There are also doubts about whether the powerful military, which enjoys sweeping powers under the constitution and has mandatory 25 percent control of parliament, will back the change.
Together, the military and the military-backed USDP control more than 80 percent of parliament, eclipsing the 75 percent support required for a constitutional amendment in the legislature.
Aung San Suu Kyi agrees that the government appears reluctant to amend the constitution, but remains positive.
She has made trips to the provinces to rally support for proposed constitutional amendments aimed also at giving greater powers to ethnic groups, which had been fighting with the military for decades for greater autonomy in their resource-rich states.
“I still have hope because some groups and individuals [in government] have not yet said there will be no amendment to Article 59,” she said.
But her plan for a four-way meeting between Thein Sein, Shwe Mann, the country's military chief Senior General Min Aung Hlaing, and herself has been turned down by the president, saying it was premature to have such talks when the parliamentary panel is still deliberating on the public proposals on the constitutional amendments.
Senior General Min Aung Hlaing also appeared to rebuff her for criticizing the military's dabbling in politics.
When she argued recently that the military's involvement in politics under the current constitution has created "animosity" with the people, the military chief shot back that the armed forces were in politics "so that people will abide by the law in harmony with democratic practices.”
Specter of sanctions returning
Western powers who have withdrawn long-running sanctions against Myanmar following Thein Sein's reform efforts may restore the restrictions if Aung San Suu Kyi is not allowed to bid for the presidency in the 2015 elections, in which her National League for Democracy is widely expected to win.
Until Aung San Suu Kyi can run for President, Myanmar is no democracy, declared Britain's Parliamentary Speaker John Bewcow in an opinion piece in The Independent, a leading newspaper in his country.
"[F]or me, the simplest and most urgent reform needed ahead of the 2015 election is the Presidential eligibility clause.
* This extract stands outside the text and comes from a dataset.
2.345, 16.558], [4.9, 3.072, 16.652], [7.586, 10.243, 16.506], [2.265, 10.782, 16.686], [3.6, 4.394, 18.859], [6.298, 5.033, 18.727], [3.534, 10.244, 19.03], [6.263, 11.096, 18.71], [0.905, 6.256, 18.991], [3.607, 7.46, 19.01], [6.28, 2.25, 18.83], [0.826, 3.228, 18.773], [1.016, 0.294, 18.689], [3.49, 1.593, 18.873], [6.312, 8.269, 18.892], [0.941, 9.018, 18.777]]}, "structure_relaxed_in_r2scan": {"lattice_angstrom": [[8.027, 0.0, 0.0], [0.0, 12.04, 0.0], [2.232, -3.846, 35.655]], "species": ["Sc", "Sc", "Sc", "Sc", "Sc", "Pt", "Sc", "Pt", "Pt", "Pt", "Pt", "Pt", "Pt", "Sc", "Pt", "Pt", "Pt", "Pt", "Sc", "Sc", "Pt", "Sc", "Sc", "Sc", "Sc", "Sc", "Ge", "Ge", "Ge", "Ge", "Ge", "Ge", "Ge", "Ge", "Ge", "Ge", "Ge", "Ge", "Ge", "Ge", "Ge", "Ge", "Ge", "Ge", "Ge", "Ge", "Ge", "Ge", "Ge", "Ge", "Ge", "Ge", "Ge", "Ge", "Ge", "Ge", "Ge", "Ge", "Ge", "Ge", "Ge", "Ge", "Ge", "Ge", "Ge", "Ge", "Ge", "Ge", "Ge", "Ge", "Ge", "Ge", "Ge", "Ge", "Ge", "Ge", "Ge", "Ge", "Ge", "Ge", "Ge", "Ge", "Ge", "Ge", "Ge", "Ge", "Ge", "Ge", "Ge", "Ge", "Ge", "Ge", "Ge", "Ge", "Ge", "Ge", "Ge", "Ge", "Ge", "Ge", "Ge", "Ge", "Ge", "Ge", "Ge", "Ge", "Ge", "Ge", "Ge", "Ge", "Sc", "Ge", "Ge", "Ge", "Ge", "Ge", "Ge", "Sc", "Sc", "Sc", "Sc", "Sc", "Pt", "Pt", "Pt", "Pt", "Pt", "Sc", "Pt", "Pt", "Pt", "Pt", "Pt", "Pt", "Sc", "Pt", "Sc", "Sc", "Sc", "Sc", "Sc", "Sc", "Pt", "Sc", "Pt", "Sc", "Pt", "Sc", "Pt", "Sc", "Pt", "Sc", "Pt", "Sc", "Pt", "Sc", "Pt", "Sc", "Pt", "Sc", "Pt", "Sc", "Pt", "Sc", "Pt"], "cartesian_positions_angstrom": [[5.607, 2.192, -14.773], [2.715, 4.248, -14.677], [5.422, 8.073, -14.564], [0.046, 6.285, -14.531], [2.94, 10.182, -14.523], [5.458, 5.192, -14.61], [0.156, 0.074, -14.349], [0.023, 3.52, -14.524], [0.297, 9.135, -14.449], [2.875, 1.068, -14.4], [2.721, 7.226, -14.48], [5.435, 11.525, -14.305], [4.207, 3.25, -12.758], [6.74, 9.999, -12.453], [6.867, 7.216, -12.318], [6.822, 1.56, -12.41], [4.081, 9.014, -12.392], [1.373, 5.18, -12.363], [1.436, 2.373, -12.418], [4.093, 6.181, -12.348], [1.498, 10.806, -12.235], [6.809, 4.315, -12.136], [4.15, 0.465, -11.996], [1.42, 8.088, -12.024], [0.036, 0.086, -10.461], [3.916, 3.707, -10.262], [5.742, 6.142, -10.134], [2.21, 5.92, -10.113], [5.94, 1.938, -10.079], [2.709, 10.133, -10.118], [5.414, 10.149, -10.036], [2.051, 1.817, -9.845], [2.038, 8.031, -8.737], [6.18, 4.096, -8.645], [5.905, 8.111, -8.643], [5.954, 12.047, -8.452], [1.912, 3.981, -8.47], [2.12, 11.918, -8.381], [8.008, 8.065, -7.279], [3.966, 8.005, -7.151], [4.06, 4.04, -7.155], [8.036, 11.971, -7.069], [8.004, 4.03, -7.025], [4.05, 0.022, -6.939], [4.023, 2.074, -5.657], [4.013, 6.028, -5.698], [4.014, 9.981, -5.665], [0.002, 1.972, -5.683], [-0.003, 6.104, -5.715], [-0.006, 9.967, -5.689], [6.02, 10.033, -4.257], [6.02, 2.007, -4.257], [6.02, 6.02, -4.257], [2.007, 10.033, -4.257], [2.007, 2.007, -4.257], [2.007, 6.02, -4.257], [6.02, 12.04, -2.838], [6.02, 4.013, -2.838], [6.02, 8.027, -2.838], [2.007, 12.04, -2.838], [2.007, 4.013, -2.838], [2.007, 8.027, -2.838], [0.0, 8.027, -1.419], [0.0, 0.0, -1.419], [0.0, 4.013, -1.419], [4.013, 8.027, -1.419], [4.013, 0.0, -1.419], [4.013, 4.013, -1.419], [0.0, 10.033, 0.0], [0.0, 2.007, 0.0], [0.0, 6.02, 0.0], [4.013, 10.033, 0.0], [4.013, 2.007, 0.0], [4.013, 6.02, 0.0], [2.007, 6.02, 1.419], [2.007, 10.033, 1.419], [2.007, 2.007, 1.419], [6.02, 6.02, 1.419], [6.02, 10.033, 1.419], [6.02, 2.007, 1.419], [2.007, 8.027, 2.838], [2.007, 12.04, 2.838], [2.007, 4.013, 2.838], [6.02, 8.027, 2.838], [6.02, 12.04, 2.838], [6.02, 4.013, 2.838], [4.013, 4.013, 4.257], [4.013, 8.027, 4.257], [4.013, 0.0, 4.257], [8.027, 4.013, 4.257], [8.027, 8.027, 4.257], [8.027, 0.0, 4.257], [4.068, 6.021, 5.74], [4.005, 10.041, 5.704], [4.029, 1.999, 5.613], [8.072, 6.027, 5.706], [7.983, 10.035, 5.634], [7.976, 1.998, 5.723], [2.059, 1.857, 7.012], [1.927, 10.002, 7.048], [6.04, 10.112, 7.112], [5.915, 2.033, 7.144], [6.1, 6.03, 7.181], [2.052, 5.958, 7.189], [1.928, 11.951, 8.523], [6.168, 8.12, 8.538], [2.176, 3.76, 8.507], [5.85, 0.042, 8.626], [2.08, 8.11, 8.625], [5.981, 4.022, 8.64], [1.075, 5.751, 10.052], [7.952, 0.607, 9.872], [0.034, 3.167, 9.857], [4.204, 8.747, 9.906], [3.799, 11.285, 10.016], [8.076, 8.538, 10.081], [4.004, 4.329, 10.211], [2.336, 2.459, 11.952], [5.102, 6.674, 11.786], [2.304, 8.404, 11.973], [5.201, 0.623, 12.002], [7.835, 10.49, 12.108], [7.75, 7.004, 12.079], [2.598, 5.566, 12.188], [2.5, 11.58, 12.258], [7.941, 1.259, 12.286], [5.101, 9.77, 12.171], [7.455, 4.257, 12.396], [4.885, 3.352, 12.331], [3.712, 7.438, 14.201], [1.055, 3.127, 14.237], [6.264, 11.472, 14.283], [1.057, 9.202, 14.257], [3.635, 1.475, 14.297], [6.373, 8.478, 14.234], [6.232, 5.803, 14.266], [3.666, 10.36, 14.331], [1.033, 6.298, 14.33], [3.772, 4.39, 14.486], [1.083, 0.225, 14.513], [6.331, 2.208, 14.466], [4.953, 6.371, 16.623], [7.567, 7.338, 16.586], [4.74, 0.215, 16.658], [7.534, 1.125, 16.638], [2.3, 8.134, 16.609], [4.974, 9.241, 16.636], [7.474, 4.36, 16.428], [2.081, 5.225, 16.676], [2.192, 2.39, 16.576], [4.893, 3.05, 16.654], [7.613, 10.253, 16.587], [2.288, 10.815, 16.689], [3.578, 4.357, 18.846], [6.247, 5.05, 18.782], [3.559, 10.232, 19.047], [6.238, 11.28, 18.771], [0.858, 6.254, 18.998], [3.664, 7.349, 18.963], [6.292, 2.264, 18.826], [0.822, 3.339, 18.771], [1.036, 0.312, 18.721], [3.503, 1.526, 18.871], [6.309, 8.303, 18.878], [0.994, 8.986, 18.838]]}}], "notes_on_the_results": {"notes": ["at electron barriers under 0.28 eV the Fermi level is inside r²SCAN's own conduction band, whose electrons may hold the barrier up", "the search could add or remove atoms at the chemical potentials given, as if from a reservoir, and the interface energy includes what that gained; had the two crystals been their only source, with pure elements left over, the same cells would give 0.95 J/m², or less if those elements reacted in turn"]}, "run_times": ["structure search with the learned potential PET-MAD, 4 runs (144 to 170 atoms): 653 to 707 s each on 16 vCPUs (AMD EPYC).", "r²SCAN relaxation in our DFT code, 4 runs (144 to 170 atoms): 230 to 505 s each on 16 vCPUs (AMD EPYC).", "r²SCAN single point in our DFT code (161 atoms): 302 s on 60 vCPUs (Intel Xeon).", "r²SCAN single point in our DFT code, 3 runs (144 to 170 atoms): 104 to 266 s each on 60 vCPUs (Intel Xeon)."]}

Now is the time to speak out about a matter that is urgent and morally serious — the right for Suu Kyi to run for President," he said.
He said that if the military chooses to block constitutional amendments, the world will demand to know why.
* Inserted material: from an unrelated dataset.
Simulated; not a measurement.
{"formula": "C18H14BrNO2S", "space_group": "P-1", "property": "effective masses", "method": {"name": "r²SCAN+rVV10 without spin–orbit coupling or phonons, as the bare bands' conductivity masses, averaged over each edge's carriers at 300 K", "program": "The DFT code and BoltzTraP2 26.3.1"}, "notes": ["A carrier's mass is the harmonic mean over directions.", "The distance to the next band is the least at one k-point, among the states within 0.1 eV of the edge.", "A density-of-states mass gives the effective density of states at 300 K, and can lie under the conductivity mass where a band isn't parabolic.", "Values are capped at 50 mₑ. A heavier mass is only rough, and the interpolation's noise can make it far too light.", "Coordinates of k are in the reciprocal axes of the conventional cell.", "The remaining notes are on the crystal's structure and ground state.", "In a crystal of molecules, the gap in r²SCAN+rVV10 was typically 35 to 45% narrower than by G₀W₀ in our tests."], "structure": {"cell": {"a": 9.557, "b": 9.039, "c": 9.617, "alpha": 99.44, "beta": 110.13, "gamma": 92.61}, "sites": [["C", "2i", 0.0308, 0.2376, 0.4242], ["C", "2i", 0.0526, 0.2131, 0.2825], ["C", "2i", 0.1047, 0.8409, 0.3324], ["C", "2i", 0.1102, 0.8248, 0.5909], ["C", "2i", 0.1119, 0.4948, 0.9063], ["C", "2i", 0.1475, 0.3133, 0.5686], ["C", "2i", 0.1841, 0.2669, 0.2503], ["C", "2i", 0.1769, 0.843, 0.2299], ["C", "2i", 0.1947, 0.4883, 0.7982], ["C", "2i", 0.1845, 0.8303, 0.482], ["C", "2i", 0.2145, 0.1836, 0.1298], ["C", "2i", 0.2746, 0.4017, 0.3299], ["C", "2i", 0.3308, 0.8375, 0.2791], ["C", "2i", 0.3328, 0.2332, 0.0907], ["C", "2i", 0.3401, 0.8265, 0.528], ["C", "2i", 0.394, 0.45, 0.2912], ["C", "2i", 0.423, 0.3663, 0.1712], ["C", "2i", 0.4144, 0.8307, 0.4274], ["H", "2i", -0.0149, 0.8487, 0.2953], ["H", "2i", 0.0082, 0.546, 0.8654], ["H", "2i", 0.0856, 0.3826, 0.9242], ["H", "2i", 0.1145, 0.8485, 0.1133], ["H", "2i", 0.144, 0.0802, 0.0663], ["H", "2i", 0.1827, 0.5624, 1.0152], ["H", "2i", 0.2307, 0.6009, 0.7872], ["H", "2i", 0.2505, 0.4715, 0.4201], ["H", "2i", 0.2919, 0.4255, 0.8304], ["H", "2i", 0.3538, 0.1677, -0.0036], ["H", "2i", 0.4044, 0.817, 0.6431], ["H", "2i", 0.4639, 0.5541, 0.3534], ["H", "2i", 0.4657, 0.1742, 0.5373], ["H", "2i", 0.5146, 0.4056, 0.1398], ["O", "2i", 0.0931, 0.4142, 0.6488], ["O", "2i", 0.2767, 0.2852, 0.6079], ["N", "2i", 0.0634, 0.8623, 0.8332], ["S", "2i", 0.1994, 0.909, 0.7761], ["Br", "2i", 0.4298, 0.838, 0.1385]], "relaxed_in": "r²SCAN+rVV10", "starting_structure": "a measured one from the Crystallography Open Database"}, "values": {"electron_mass_mₑ": 20, "electron_masses_by_direction_mₑ": {"at 4° from a": 8.9, "at 13° from the normal to the ab plane": 35, "at 4° from the normal to the ac plane": "over 50"}, "electron_density_of_states_mass_mₑ": 11, "effective_density_of_conduction_states_at_300_K_per_cm3": 8.8e+20, "conduction_bottom_at": "zone-boundary point k = (0.5, 0.5, −0.5)", "distance_to_the_next_conduction_band_eV": 0.0, "hole_mass_mₑ": 26, "hole_masses_by_direction_mₑ": {"at 19° from [110]": 12, "at 22° from [1−10]": 46, "at 8° from the normal to the ab plane": "over 50"}, "hole_density_of_states_mass_mₑ": 14, "effective_density_of_valence_states_at_300_K_per_cm3": 1.4e+21, "valence_top_at": "near k = (0.36, −0.19, 0.28)", "distance_to_the_next_valence_band_eV": 0.0}, "ground_state": {"method": "r²SCAN+rVV10", "program": "dft", "energy_above_hull_meV_per_atom": 239, "magnetic_order": "none"}, "notes_on_the_results": {"notes": ["Electrons, whose edge lies at the zone-boundary point k = (0.5, 0.5, −0.5): 8.94 mₑ at 4° from a, 35.2 at 13° from the normal to the ab plane and 160 at 4° from the normal to the ac plane, with a harmonic mean of 20.5. Their density-of-states mass, with all bands and valleys, is 10.7 mₑ. At the edge's own wavevector, the next band lies 0.05 eV higher. Among the states within 0.1 eV of the edge, that vertical distance falls to zero.", "The valence band comes within 0.02 eV of its top at the zone-boundary point k = (0.5, 0.5, −0.5) too.", "Holes, whose edge lies at a point near k = (0.36, −0.19, 0.28): 11.6 mₑ at 19° from [110], 45.6 at 22° from [1−10] and 120 at 8° from the normal to the ab plane, with a harmonic mean of 25.7. Their band comes within 0.02 eV of that edge at the zone-boundary point k = (0.5, 0.5, −0.5), where the gap counts as direct. Their density-of-states mass, with all bands and valleys, is 14.5 mₑ. At the edge's own wavevector, the next band lies 0.08 eV lower. Among the states within 0.1 eV of the edge, that vertical distance falls to zero.", "The remaining notes are on the crystal's structure and ground state.", "Its volume ends 7% smaller than in the measured structure from which it began. The calculation leaves out thermal and zero-point expansion."], "on_the_method": {"known_error": "We have no test on crystals of molecules or on bands as narrow as its electrons' and holes', whose masses depend strongly on the functional, and whose real carriers often hop as small polarons."}}, "run_times": {"this_property": ["r²SCAN+rVV10 single point with band energies, 5 runs (74 atoms, 18 k-points): from 19 s (bands at 1 k-point) to 3.0 min (bands at 320 k-points) on 16 vCPUs (Intel Xeon), summing to 8.2 min.", "BoltzTraP2, band interpolation and Boltzmann transport (74 atoms, 6 bands, 241 irreducible k-points): 3 s on 4 vCPUs (AMD EPYC).", "Together these used 2.2 vCPU-hours."]}}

U.S. envoy to Myanmar Derek Mitchell said the country faces hard decisions in the coming years “and the people must feel they are being made by leaders of their choice.”
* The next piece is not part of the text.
[4.398565, 3.900809, 35.964372], [4.462575, 3.883958, 44.023517], [5.269126, 5.511403, 22.108354], [5.14159, 5.442943, 30.304552], [5.190373, 5.439523, 38.370258], [5.299774, 5.46754, 46.36033], [3.256146, 2.681026, 30.230174], [3.304203, 2.677523, 38.300501], [3.289296, 2.689002, 46.307024], [5.59609, -0.022086, 24.278376], [5.58918, 0.0, 32.276266], [5.637618, 4.9e-05, 40.329169], [2.781447, 2.761129, 24.237507], [2.82718, 2.762, 32.276266], [2.881273, 2.761865, 40.333496], [2.745694, 2.795919, -0.006045], [5.566414, 0.007956, 28.257484], [5.615252, 0.0, 36.315675], [5.673554, -0.004174, 44.321466], [2.818643, 2.771881, 28.250549], [2.853252, 2.762, 36.315675], [2.890584, 2.764497, 44.344451], [2.834772, 5.385766, 26.231099], [2.887689, 5.354097, 34.306438], [2.932253, 5.352819, 42.344469], [5.529831, 2.618497, 26.200618], [5.554743, 2.592097, 34.285503], [5.612272, 2.590911, 42.326301], [2.747564, 0.141794, 22.391634], [2.77052, 0.175502, 30.252253], [2.818815, 0.169903, 38.324912], [2.886816, 0.178771, 46.313636], [5.628278, 2.936459, 30.26477], [0.151761, 2.931903, 38.345847], [0.15141, 2.910548, 46.327163]]}}, "run_times": ["r²SCAN relaxation of a strained layer in the DFT code, 4 runs (20 atoms): 18 to 53 s each on 16 vCPUs (AMD EPYC).", "r²SCAN bands and permittivity of a strained layer in the DFT code, 2 runs (20 atoms): 68 to 104 s each on 16 vCPUs (AMD EPYC, Intel Xeon).", "r²SCAN, HSE06, dielectric-dependent hybrid and spin–orbit levels of a strained layer in the DFT code, 2 runs (20 atoms): 104 to 135 s each on 16 vCPUs (AMD EPYC).", "r²SCAN relaxation of the superlattice (120 atoms): 256 s on 16 vCPUs (AMD EPYC)."]}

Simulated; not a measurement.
{"formula": "C15H10BrClO", "space_group": "P-1", "property": "spin–orbit splittings at the band edges", "method": {"name": "r²SCAN with spin–orbit coupling", "program": "dft", "known_error": "In our tests on 11 semiconductors with no atom heavier than tellurium, r²SCAN's split-off energies were typically 5% under the measured ones (in Carrier and Wei, arXiv:cond-mat/0403409), while its gaps are usually too narrow, and its spin splittings have had only one test against measurement (Sakano et al., arXiv:1205.3005)."}, "notes": ["The bands, and so the gap, were made self-consistent with spin–orbit coupling, with no atom moved.", "The crystal has an inversion, which with time reversal keeps every level twofold, so no band's spins are split.", "Coordinates of k are in the reciprocal axes of the conventional cell.", "The remaining notes are on the crystal's structure and ground state.", "In a crystal of molecules, the gap in r²SCAN+rVV10 was typically 35 to 45% narrower than by G₀W₀ in our tests."], "structure": {"cell": {"a": 5.872, "b": 7.126, "c": 14.536, "alpha": 87.69, "beta": 83.48, "gamma": 87.53}, "sites": [["C", "2i", 0.0017, 0.0576, 0.1594], ["C", "2i", 0.1027, 0.0852, 0.3418], ["C", "2i", 0.1046, 0.9825, 0.6771], ["C", "2i", 0.155, 0.9998, 0.7677], ["C", "2i", 0.2025, 0.509, 0.7551], ["C", "2i", 0.2121, 0.1286, 0.176], ["C", "2i", 0.2526, 0.4435, 0.8421], ["C", "2i", 0.2603, 0.1379, 0.268], ["C", "2i", 0.3437, 0.2342, 0.0138], ["C", "2i", 0.363, 0.6484, 0.2235], ["C", "2i", 0.365, 0.494, 0.6783], ["C", "2i", 0.3805, 0.1923, 0.1022], ["C", "2i", 0.4193, 0.5847, 0.3095], ["C", "2i", 0.4674, 0.7065, 0.0545], ["C", "2i", 0.4704, 0.3645, 0.8532], ["H", "2i", 0.0388, 0.9544, 0.911], ["H", "2i", 0.0349, 0.5721, 0.7465], ["H", "2i", 0.1401, 0.0951, 0.4126], ["H", "2i", 0.1224, 0.4562, 0.9008], ["H", "2i", 0.174, 0.2272, 0.9918], ["H", "2i", 0.1949, 0.7098, 0.2142], ["H", "2i", 0.3154, 0.0583, 0.7799], ["H", "2i", 0.3251, 0.5423, 0.6102], ["H", "2i", 0.4227, 0.1912, 0.2817], ["H", "2i", 0.448, 0.7877, 0.8793], ["O", "2i", 0.2656, 0.7166, 0.0387], ["Br", "2i", 0.1972, 0.602, 0.4151], ["Cl", "2i", 0.3061, 0.0473, 0.5864]], "relaxed_in": "r²SCAN+rVV10", "starting_structure": "a measured one from the Crystallography Open Database"}, "values": {"r²SCAN_gap_without_the_coupling_eV": 2.22, "r²SCAN_gap_with_the_coupling_eV": 2.22, "valence_top_at": "zone-boundary point k = (0.5, 0.5, 0.5)", "conduction_bottom_at": "zone-boundary point k = (0.5, 0.5, 0.5)", "valence_spin_splitting_meV": 0, "valence_spin_splitting_coefficient_α_eV_Å": 0, "conduction_spin_splitting_meV": 0, "conduction_spin_splitting_coefficient_α_eV_Å": 0}, "ground_state": {"method": "r²SCAN+rVV10", "program": "dft", "energy_above_hull_meV_per_atom": 217, "magnetic_order": "none"}, "notes_on_the_results": {"notes": ["Without the coupling, neither edge is a threefold level that lies clear of the other bands, so no split-off energy is given."]}, "run_times": {"this_property": ["r²SCAN single point, 2 runs (56 atoms): 11 s (16 k-points) and 34 s (72 k-points) on 16 vCPUs (Intel Xeon).", "r²SCAN single point with band energies, 2 runs (56 atoms, 16 k-points): 13 s (bands at 24 k-points) and 30 s (bands at 72 k-points) on 16 vCPUs.", "r²SCAN+SOC single point with band energies (56 atoms, 16 k-points, with a search for the band edges over many further k-points): 20 s on 16 vCPUs (AMD EPYC).", "Together these used 29 vCPU-minutes."]}}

“As an observer interested in seeing this country reach its potential as a democratic state, it seems curious to me that someone who is the leader of a major political party, chair of a major parliamentary committee, who has sacrificed herself for decades as a courageous patriot committed to the success and strength of the country, someone clearly very popular with the people, will be excluded from presidential contention,” he said.
David Steinberg, a longtime Myanmar expert, said the United States may have to be prepared to face the prospect of 2015 elections being held without constitutional amendments—even if the polls are considered relatively free and fair.
"Consider, however, the not improbable results of those elections if foreign observers and others consider them relatively free and fair but the constitution is not amended, thus denying the international community's avatar of democracy her chance at the presidency," said Steinberg, visiting scholar at the School of Advanced International Studies, Johns Hopkins University.
"What will the position of the United States be?" he asked. "Statesmen and politicians never like to answer hypothetical questions, but policymakers should be considering alternatives. This could be the most important future policy position on Myanmar that President [Barack] Obama will have to make."